Emma shares her experiences at the Hope Mill and Lang Pioneer Village, and demonstrates the importance of comparative materials in reconstructing the past. — Kate
On one rainy day we decided to go to Hope Mill and Lang Pioneer Village in order to see what a water powered lumber mill, and a pioneer village looked like. This was important to our learning experience, as we are excavating a building that belonged to the mill workers, and shared a date with some of the buildings located at the village.
Thanks to the excellent preservation/restoration of both the mill and the village, we were able to see how things were in the past. We saw a house that would have been constructed in a similar size to the one we were excavating, and how it might have looked had the walls still been there.

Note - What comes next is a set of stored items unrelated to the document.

DFT results

Compound, Space group, System, Method, Remark, Result, measured
MgZn5O6, P31m, "(10-10)-oriented surface, 4.9 Å film", HSE06@PBE, -, calculated smallest direct gap 3.575 eV, -
FeB4, Pnnm, -, LDA, doubtful: it includes the strain energy of another functional's geometry, energy of formation -0.3 eV/atom, -
HfWN2, P-6, -, GGA-PBE, doubtful: it includes the strain energy of another functional's geometry, energy of formation -1.1 eV/atom, -
Sc3Al, P63/mmc, "Y substituting for Sc, 16.7% Y", r²SCAN, -, lattice constant a 6.425 Å; lattice constant c 5.091 Å; mean distance from the doped site to its 12 nearest neighbours 3.196 Å; change in volume per atom 4.238 %, -
BeCd4Se2Te3, Cm, "(010)-oriented surface, 6.5 Å film", r²SCAN, -, ionization energy 5.7 eV, -
Au (gold), -, "(110)-oriented surface, 4.3 Å film", GGA-PBE, -, density of states within about 0.2 eV of the Fermi level 0.333 states/eV per atom, -
scheelite-type NaO4I, I41/a, "(001) surface, 8.8 Å film", PBE0@PBE, -, ionization energy 10.0 eV, -
ordered AlP0.2As0.8, R3m, -, GGA-PBE, -, lattice constant a 4.020 Å; lattice constant c 49.25 Å; density 3.364 g/cm³; mean distance to the nearest neighbour 2.450 Å; shortest distance between two atoms 2.388 Å, -
CuNbO3, C2/m, "(100)-oriented surface, 7.6 Å film", MACE-MPA-0 (machine-learned potential), -, surface energy 0.5 J/m2, -
VAlO3, R3c, "Sn on the vanadium site (Sn_V), 1 in 8", GGA-PBE, -, net spin moment of the cell 15 μB; largest spin moment on one atom 1.988 μB, -
antifluorite sodium oxide, -, "(111)-oriented surface, 19.2 Å film", GGA-PBEsol, -, surface energy 0.4 J/m2, -
ordered GeS0.5Se0.5, P21/m, "free-standing 2D crystal, 3 layers", HSE06@PBE, -, electron affinity 3.4 eV, -
AgFeO2, R-3m, "neutral Ag vacancy, 28-atom cell, from the pure elements", GGA-PBEsol, -, defect formation energy 0.0 eV, -
KO3Cl phase II, -, -, GGA-PBEsol, -, mean electronic relative permittivity 2.451; long-wavelength refractive index (mean over directions) 1.565; birefringence (extraordinary less ordinary index) -0.122, "KO3Cl (P21/m): size of the birefringence 0.115 (at 589 nm); KO3Cl (monoclinic, P21/m): refractive index 1.409 (at 589 nm, lower of two listed indices)"
Ta2NbC3, P-3m1, "(10-10)-oriented surface, 5.4 Å film", LDA, -, mean distance to the nearest neighbour 2.022 Å; distance between the film's outermost nuclei 4.240 Å; shortest distance between two atoms 1.992 Å, -
Pd2As3P, P1, -, LDA, -, mean distance from P to its 4 nearest neighbours 2.328 Å, -
Co2AsI, P-6m2, "(11-20)-oriented surface, 9.0 Å film", BLYP, doubtful: it includes the strain energy of another functional's geometry, surface energy 0.0 J/m2, -
TiB (titanium monoboride), Pnma, -, PW91, -, calculated band gap 0.0 eV, "band gap 0 eV (a metal, no gap)"
ordered In0.4Ga0.6As, C2, "(100)-oriented surface, 13.8 Å film", PET-OMat-S (machine-learned potential), -, surface energy 0.7 J/m2, -
Pt2Si3C3Sn2, P3m1, "B on the C site (B_C) (next to 1 Si), 1 in 12", GGA-PBEsol, -, substitution energy 0.4 eV, -
Ta2PdS6, C2/m, "neutral Pd-on-Ta antisite defect (Pd_Ta), 27-atom cell", PBE+D3(BJ), -, density of states within about 0.4 eV of the Fermi level 0.203 states/eV per atom, -
HgS (mercury sulfide), P3221, "Bi on the S site (Bi_S), 1 in 12", GGA-PBE, -, lattice constant c 9.795 Å; mean distance from the doped site to its 2 nearest neighbours 2.772 Å; change in volume per atom 4.069 %, -
ZrHfSe4, I-4m2, -, PET-OMAD-S (machine-learned potential), -, volume 25 Å³/atom, -
MgZn2O3, P3m1, "neutral Mg vacancy defect (Vac_Mg) (site 2 of 2), 36-atom cell", LDA, "doubtful: the moment doesn't fit the electron count, so bands are partly filled on this k-mesh", net spin moment of the cell 1.832 μB; largest spin moment on one atom 0.363 μB, -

1. Ge3Si3N8 in R3, -0.75% biaxial strain in the (0001) plane: PBEsol theoretical smallest valence-to-conduction band gap at the same k-point 3.221 eV
2. MgPd4O8 in R-3m, +1.2% shear strain between [11-20] and [1-100]: MS-PBEl (remark: doubtful: the cells may differ in a second way, such as a distortion that only some of them made, so their differences needn't come from the stated change) DOS near EF (about ±0.4 eV) 0.476 states/eV per atom
3. La4CoBi2 in Cmmm: PBEsol (remark: without LO-TO splitting) maximum zone-center phonon frequency (no LO-TO splitting) 146 cm-1
4. Au2SnSb in P-6m2: PET-OMat-S (machine-learned potential) (remark: without LO-TO splitting) maximum zone-center phonon frequency (no LO-TO splitting) 148 cm-1
5. SnBr4 in C2/c, pressurized to 8 GPa: rVV10 theoretical smallest valence-to-conduction band gap at the same k-point 1.448 eV
6. Ni4Au2Ag3 in C2/m, in the Pd4Au2Ag3 lattice: r²SCAN total magnetic moment per atom 0.32 μB per atom
7. Ti3Co8Al in P3m1: r²SCAN (remark: doubtful) average volume per atom 12.3 Å³/atom
8. HfNi4Hg in F-43m: r²SCAN K0 193 GPa
9. MgFe2Pd9 in I4/mmm, I4/mmm-type order, 67% pairs of dissimilar atoms: r²SCAN total magnetic moment per atom 0.77 μB per atom
10. Hg3Zn2S5 in I-4m2, +0.5% strain applied along the [001] axis: r²SCAN reciprocal of the direction-averaged inverse hole effective mass 0.199 m0, ΔE vs. the undeformed cell 0.058 meV per atom, uniaxial stress (tension positive) 0.189 GPa
11. La2Fe4RhB4 in Fmmm: MACE-MPA-0 (machine-learned potential) Hill shear modulus 56.89 GPa, Young's modulus E in the Hill approximation 151.5 GPa, Poisson's ratio (Voigt–Reuss–Hill average) 0.332, polycrystalline P-wave velocity 5.453 km/s, transverse acoustic velocity vT in polycrystalline form 2.738 km/s, θD from the mean sound velocity 390.1 K
12. Sb4Se4TeS in C2/m: HSE06 theoretical bandgap 0.31 eV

It was extremely beneficial to see how the different rooms of the houses were constructed and positioned, as well as where certain objects would be located. It was clear that there were not a ton of windows on these types of buildings, and the amount of window glass that we are finding on site line up with this fact.
It was also helpful to see some still intact artifacts, such as a draw knife, which we found a piece of. Seeing some artifacts in their stage of functionality made it easier to identify pieces that we had found on site. Kate has the ability to look at odd pieces of metal and identify them as their respected artifact. Finally being able to see the whole of these artifacts was nice, and seeing the small piece that Kate was able to identify it with, is also interesting.
Being able to see how the old mill would have functioned in the old days was also neat, although the magnitude of the mill that was on Trent property was lost, since I believe, Hope Mill only has one saw, whereas Red Mill (at Trent) had 136. So just trying to imagine that amount of activity and noise multiplied by 136 was a little bit daunting.
It is really important to accurately represent history and not fabricate any information. An accurate and true representation of history is hard to come by, but so much can be learned from it.